Find the line containing "0.658 m₀ | - |" in the listing below. Repeat it exactly, along with each following line up to and including the one containing "0.880 GPa | - |".

..............................

Simulation summary

Hf6FeNi in #139, (100) slab, thickness t = 4.5 Å; PET-OMat-S (machine-learned potential); surface energy per unit area: 1.44 J m⁻²
BaIn2S2Se2 in Cccm, neutral Ba-on-In antisite, 28-atom cell; AM05 (remark: doubtful); total magnetization of the cell: 0.001 Bohr magnetons; largest single-site spin moment (m_max): 0.000 Bohr magnetons
Mg3Pt12Bi in #123, neutral v_{Mg} center (site 2 of 2), 32-site supercell; HSE06; electronic density of states near the Fermi level (within about 0.4 eV): 0.565 states/eV per atom
ZrTiSeTe3 in #6, Al_{Ti} center, substituted fraction x = 1/4; r2SCAN+D3(BJ); a: 6.565 Å; b lattice parameter: 3.830 Å; c: 6.664 Å; average nearest-neighbor distance at the 6-coordinate dopant site: 2.731 Å; relative change in volume per atom: 0.476 %
Sn6SiO8 in #119, W_{Sn} center, substituted fraction x = 1/12; r²SCAN; c: 10.43 Å; average nearest-neighbor distance at the 2-coordinate dopant site: 1.898 Å; relative change in volume per atom: -2.944 %
Li2PtH6 in Fm-3m, (111) surface, 3.8 Å film; PBEsol; surface energy per unit area: 0.18 J m⁻²
MoSi2-type Ti2Pd, Sb_{Pd} center, substituted fraction x = 1/9; r2SCAN+rVV10; electronic density of states near the Fermi level (within about 0.4 eV): 0.767 states/eV per atom
Co8Al7W in #139, close dopant pair; PBEsol; electronic density of states near the Fermi level (within about 0.4 eV): 0.585 states/eV per atom; spin polarisation near the Fermi level: 27.34 %; total magnetization of the cell: 6.521 Bohr magnetons; largest single-site spin moment (m_max): 0.535 Bohr magnetons; E(pair) − E(isolated defects): -0.151 eV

Simulation summary

According to DFT (PBEsol), Be4SO3 (space group Amm2) ((001) plane strained biaxially by +2%) has a lowest optical phonon at the zone centre (negative if imaginary) of 136.7 cm⁻¹, a mean electronic relative permittivity of 3.909 and a long-wavelength refractive index (mean over directions) of 1.977.

According to DFT (PBEsol), RbLiBr2 (space group P4/nmm) has a calculated band gap of 3.85 eV.

According to DFT (PBEsol), Cd2OSe (space group Pnma) has a lowest optical phonon at the zone centre (negative if imaginary) of 29.51 cm⁻¹.

According to HISS, PdAuSn (space group I4mm) has a volume of 18.0 Å³/atom.

At the r2SCAN meta-GGA level, ScHfN2 (space group P63/mmc) shows a formation energy of -2.04 eV/atom.

At the r2SCAN meta-GGA level, Na2CuAsS4 (space group I-42m) (remark: without LO-TO splitting) shows a highest zone-center phonon of 380 cm-1.

According to DFT (PBEsol), CoV (space group Pm-3m) has a density of states within about 0.2 eV of the Fermi level of 1.083 states/eV per atom, a mean Fermi velocity of 2.576 10⁵ m/s, a spin polarisation near the Fermi level of 67.52 % and a largest spin moment on one atom of 1.177 μB.

According to DFT (PBEsol), Zn2GeSe4 (space group I-42m) has a highest zone-centre vibration of the computed cell of 272.3 cm⁻¹.

According to HSE06 hybrid DFT, Na4Au2PAs (space group Amm2) has a density of 5.504 g/cm³, a mean distance to the nearest neighbour of 2.694 Å, a lattice constant a of 5.838 Å, a lattice constant b of 8.781 Å, a lattice constant c of 6.966 Å and a mean distance from the As site to its 2 nearest neighbours of 2.509 Å.

At the RS-DDH level, Na5HBr3F (space group Cm) shows a calculated band gap of 6.51 eV.

According to DFT (PBEsol), TlSbCl6 (space group C2/m) has a lowest optical phonon at the zone centre (negative if imaginary) of 18.63 cm⁻¹, a mean electronic relative permittivity of 3.392 and a long-wavelength refractive index (mean over directions) of 1.842.

At the BEEF-vdW level, PbCdSn2Te4 (space group P2/m) (-2.4% axial strain in the [001] direction) shows a volume of 33.3 Å³/atom.

According to PET-OMat-S (machine-learned potential), L10 VPt (remark: without LO-TO splitting) has a highest zone-center phonon of 215 cm-1.

According to HSE06 hybrid DFT, GaN (strained +2.25% in shear between [1-100] and [11-20]) (remark: without LO-TO splitting) has a highest zone-center phonon of 708 cm-1. As measured, unstrained GaN (P63mc) has a highest zone-centre phonon of 692 cm⁻¹ (300 K, inelastic x-ray scattering).

According to GW (G0W0 from HSE06), Ag2ICl (space group P4/mmm) has a calculated band gap of 2.14 eV.

At the HSE06 hybrid DFT level, YInS2 (space group R-3m) shows an electron effective mass of 0.91 m_e.

At the r2SCAN meta-GGA level, FeNbF6 (space group Fm-3m) (remark: doubtful: the run may have ended in a false, metastable or unconverged electronic or spin state) shows a lowest optical phonon at the zone centre (negative if imaginary) of -875.8 cm⁻¹.

At the DFT (PBEsol) level, Li3Zr3Pd2PtGa3 (space group Imm2) (remark: doubtful) shows a hole mass (harmonic mean over directions) of 0.835 m_e.

At the SevenNet-0 (machine-learned potential) level, TaNbAs2O10 (space group Amm2) (remark: without LO-TO splitting) shows a highest zone-center phonon of 980 cm-1.

According to DFT-LDA, KNaCuAs (space group Ama2) has a volume of 22.8 Å³/atom.

According to r2SCAN meta-GGA, RbKAuAs (space group Ama2) has a volume of 31.3 Å³/atom.

According to PET-OMAD-S (machine-learned potential), AgAlTe2 (space group I-42d) (+1.6% axial strain in the [110] direction) has an energy relative to the unstrained cell of 0.978 meV/atom and a uniaxial stress, positive in tension of 0.662 GPa.

According to MACE-MPA-0 (machine-learned potential), La2Cu2Al5Ga (space group Amm2) has a bulk modulus of 78 GPa.

According to r2SCAN meta-GGA, CaV2Ga4 (space group I4/mmm) has a resistivity at 300 K of 33.8 μΩ cm.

Computed values

formula & case & functional & remark & result \\
\hline
dried a-SiO$_2$ with strained, exposed Si sites and 1.4 free OH/nm² & reaction SiH3Me → SiCH5* + H* (SiH3Me = methylsilane), 1.45 nm² surface unit cell & r2SCAN+rVV10 & this method missed its lab check on barriers; one patch of a glass that a learned potential made; the slab has a lower form & transition-state energy relative to the adsorbed state 0.37 eV; ΔE$_{TS}$ (vs. separated reactants) -0.04 eV \\
dimer-reconstructed Si(100)-(2×1) surface with each dimer atom capped by one H & etch step (*O)2(*SiH)SiF + HF(g) + H2O(g) → (*O)2SiF2 + *SiH2 + H2O(g) (HF breaking the Si-Si dimer bond, with H2O as the proton's relay; O inserted in two of its back bonds), surface unit cell of 1.18 nm² & ωB97M-V//r2SCAN+rVV10 with a CCSD(T) cluster correction & r2SCAN+rVV10 missed its lab check on barriers & intrinsic barrier from the adsorbed state 1.50 eV; apparent activation barrier relative to the separated reactants 0.77 eV; reverse reaction barrier with the products still adsorbed 3.03 eV \\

Calculated properties

| Formula | Symmetry | Case | Functional | Remark | Result | lab value |
|---|---|---|---|---|---|---|
| LuNa2GaS4 | I-4 | lattice fixed to that of LuAg2GaS4 | DD-RSH-CAM | - | calculated direct gap E_g,dir 5.254 eV | - |
| Ge3Bi2Se2Te4 | R3m | - | rVV10 | without LO-TO splitting | highest-frequency Γ mode without LO–TO splitting 177 cm^-1 | - |
| C54 TiGe2 | Fddd | +1% biaxial strain in the (001) plane | r2SCAN meta-GGA | - | calculated band gap 0.00 eV | unstrained TiGe2 (Fddd): band gap 0 eV (metallic, no gap) |
| ordered CoPSe0.25S0.75 | R3 | - | r2SCAN meta-GGA | - | hole conductivity effective mass (directional harmonic mean) 0.469 m₀; highest Γ-point phonon frequency of the simulation cell 470.1 cm^-1; mixing enthalpy with respect to P213 CoPS and P213 CoPSe 11.39 meV atom⁻¹ | - |
| CoSn2I6 | C2/m | - | r2SCAN meta-GGA | - | hole conductivity effective mass (directional harmonic mean) 0.450 m₀; largest on-site spin moment 2.534 μB | - |
| TiCuAl3 | P3m1 | - | HSE06 hybrid DFT | - | calculated band gap 0.00 eV | - |
| HfNbTi2C4 | P2/m | - | GGA-PBEsol | - | bulk resistivity at room temperature 16.2 micro-ohm cm | - |
| NbPt | Pmma | - | r2SCAN meta-GGA | - | calculated density 14.74 g/cm^3; ⟨d_NN⟩ 2.789 Å; cell parameter a 4.625 Å; unit-cell edge length b 2.789 Å; lattice parameter c 5.031 Å; ⟨d⟩ from the Nb site to its 12 NNs 2.845 Å | - |
| InNi2Si2 | I4/mmm | - | r2SCAN meta-GGA | - | ΔE_f -0.13 eV per atom | - |
| CaAu2GeS2Se2 | C2 | - | r2SCAN+D3(BJ) | - | hole conductivity effective mass (directional harmonic mean) 0.658 m₀ | - |
| Pb2Sb2STe4 | R3m | - | r2SCAN+rVV10 | - | ΔE_f -0.28 eV per atom | - |
| 2H delafossite YCuO2 | - | +0.5% isotropic strain within the (0001) plane | TM | - | strain energy 0.246 meV atom⁻¹; mean biaxial stress (tension positive) 0.880 GPa | - |
| BaPb2V6O18 | C2 | shear strain of +1.5% between the [001] and [010] directions | HISS | - | calculated direct gap E_g,dir 4.759 eV; strain energy 0.206 meV atom⁻¹; shear component of the stress tensor 0.307 GPa | - |
| WCo2 | Fd-3m | - | DFT-LDA | - | magnetic moment 0.00 μ_B/atom | - |
| MgPd3Au2 | P-3m1 | - | r2SCAN meta-GGA | - | ΔE_f -0.39 eV per atom | - |
| NbTe2Br2 | P-1 | - | r2SCAN+D3(BJ)-ATM | - | hole conductivity effective mass (directional harmonic mean) 1.553 m₀ | - |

Task: estimate the r²SCAN+rVV10 result for the removal of one surface atom as AlCl3(g) on AlN(10-10) surface carrying 8.6 adsorbed chlorine atoms per nm², with no adsorbates beforehand (0.93 nm² cell) (remark: not checked against measurements; a rebuilt layer, which a real surface needn't reach; an upper bound).
Answer: ΔE_rem (minimum over sites found, any ligands supplied by the surface) 1.37 eV

Q: What does rev-vdW-DF2//r²SCAN+rVV10 give for the removal of one surface atom as ZnCl2(g) on initially pristine wurtzite-phase ZnO (10-10) after 1 O → 2 Cl exchange at 0.7 O per nm² (1.34 nm² cell) (remark: not checked against measurements; an upper bound)?
A: The ΔE_rem (minimum over sites found, any ligands supplied by the surface) is 3.16 eV.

Calculated properties

Formula & Symmetry & System & Theory & Remark & Result \\
\hline
LiLaSb & I4/mmm & - & r2SCAN & - & formation enthalpy -1.03 eV/atom \\
LuSb2O4Cl & P4212 & no spin & r2SCAN & - & density 6.60 g/cm³; atomisation energy per atom 4.96 eV/atom \\
Cu$_2$CdI$_4$(110) surface & I$\bar{4}$2m & - & r2SCAN+rVV10 & - & surface energy 0.27 J/m² \\
CN on the Si face of 3C-SiC(111) at +1% strain & - & - & PBEsol & - & energy of grafting 0.302 eV per site \\
NaPaIr2 & Fm-3m & - & r2SCAN & - & formation enthalpy -0.32 eV/atom \\
MoS2, doped with 10^19.5 cm⁻³ Nb, grown at 1100 °C with anion share 0.85 & - & - & our DFT code (r2SCAN) & an upper limit & decimal logarithm of the compensation charge density in cm⁻³ 12 \\
La$_2$PtGe & P4/mmm & - & r2SCAN & - & net magnetization 0.00 Bohr magnetons per atom \\
crystal of GaAs grown at anion share 0.78 and a temperature of 900 °C, with beryllium doping of 10^18.85 per cm³ & - & - & VASP (PBEsol) & in holes, at the solubility limit & common logarithm of the doping limit per cubic centimetre 20.83 \\
Rb$_2$Cd$_2$O$_3$ & P2$_1$/c & - & r2SCAN+rVV10 & - & theoretical energy gap 1.08 eV \\
SrZrO3 & Pnma & - & HSE06 & - & theoretical minimum direct band gap 4.90 eV \\
Si: silicon with 1 Cu and 2 H added, and 1 Si removed, in charge state −1, structure 2b6152 & - & - & our DFT code (PBEsol) & - & energy relative to the initial configuration -1.97 eV \\
β-CaB$_4$O$_7$ & - & - & r2SCAN & - & cell volume per atom 8.1 Å³/atom \\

..............................

RESULT FOR THIS TASK ::
| CaAu2GeS2Se2 | C2 | - | r2SCAN+D3(BJ) | - | hole conductivity effective mass (directional harmonic mean) 0.658 m₀ | - |
| Pb2Sb2STe4 | R3m | - | r2SCAN+rVV10 | - | ΔE_f -0.28 eV per atom | - |
| 2H delafossite YCuO2 | - | +0.5% isotropic strain within the (0001) plane | TM | - | strain energy 0.246 meV atom⁻¹; mean biaxial stress (tension positive) 0.880 GPa | - |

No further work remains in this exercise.